Some bugfixes. This seems functional now.

Jonathan Chang · Jonathan Chang · commit e9ce38903657 · 2011-09-03T18:07:19.000-04:00
diff --git a/pkg/R/Flim.R b/pkg/R/Flim.R
@@ -22,7 +22,13 @@ Flim <- function(singleton.counts,
                       pairwise.counts[,3],
                       document.count)
   for (ii in 1:num.iterations) {
-    flim.obj$optimizeAll()
+    cat("Iteration ")
+    print(ii)
+    print(system.time({
+      flim.obj$estimateExpectations()
+      cat("Total change: ")
+      print(flim.obj$optimizeAll())
+    }))
   }
   return(flim.obj)
 }
diff --git a/pkg/src/flim.cpp b/pkg/src/flim.cpp
@@ -2,6 +2,7 @@
 #include <gsl/gsl_blas.h>
 #include <gsl/gsl_sf_lambert.h>
 #include <vector>
+#include <math.h>
 
 class Flim {
   // Actual parameters.

**Task statement**
List, in order, every header named on an #include line in the commit, including the line being added.

**Data**
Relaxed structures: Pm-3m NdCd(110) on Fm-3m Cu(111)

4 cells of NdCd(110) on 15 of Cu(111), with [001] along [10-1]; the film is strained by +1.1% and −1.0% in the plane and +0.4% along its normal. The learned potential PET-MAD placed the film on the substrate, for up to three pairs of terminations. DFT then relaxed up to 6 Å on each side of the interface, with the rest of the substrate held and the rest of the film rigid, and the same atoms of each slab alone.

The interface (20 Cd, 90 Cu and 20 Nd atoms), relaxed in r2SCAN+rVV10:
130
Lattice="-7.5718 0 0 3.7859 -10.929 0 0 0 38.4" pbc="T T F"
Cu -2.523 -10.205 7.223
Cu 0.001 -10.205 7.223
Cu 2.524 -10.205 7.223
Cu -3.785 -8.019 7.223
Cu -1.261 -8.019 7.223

**Solution below**
gsl/gsl_blas.h, gsl/gsl_sf_lambert.h, vector, math.h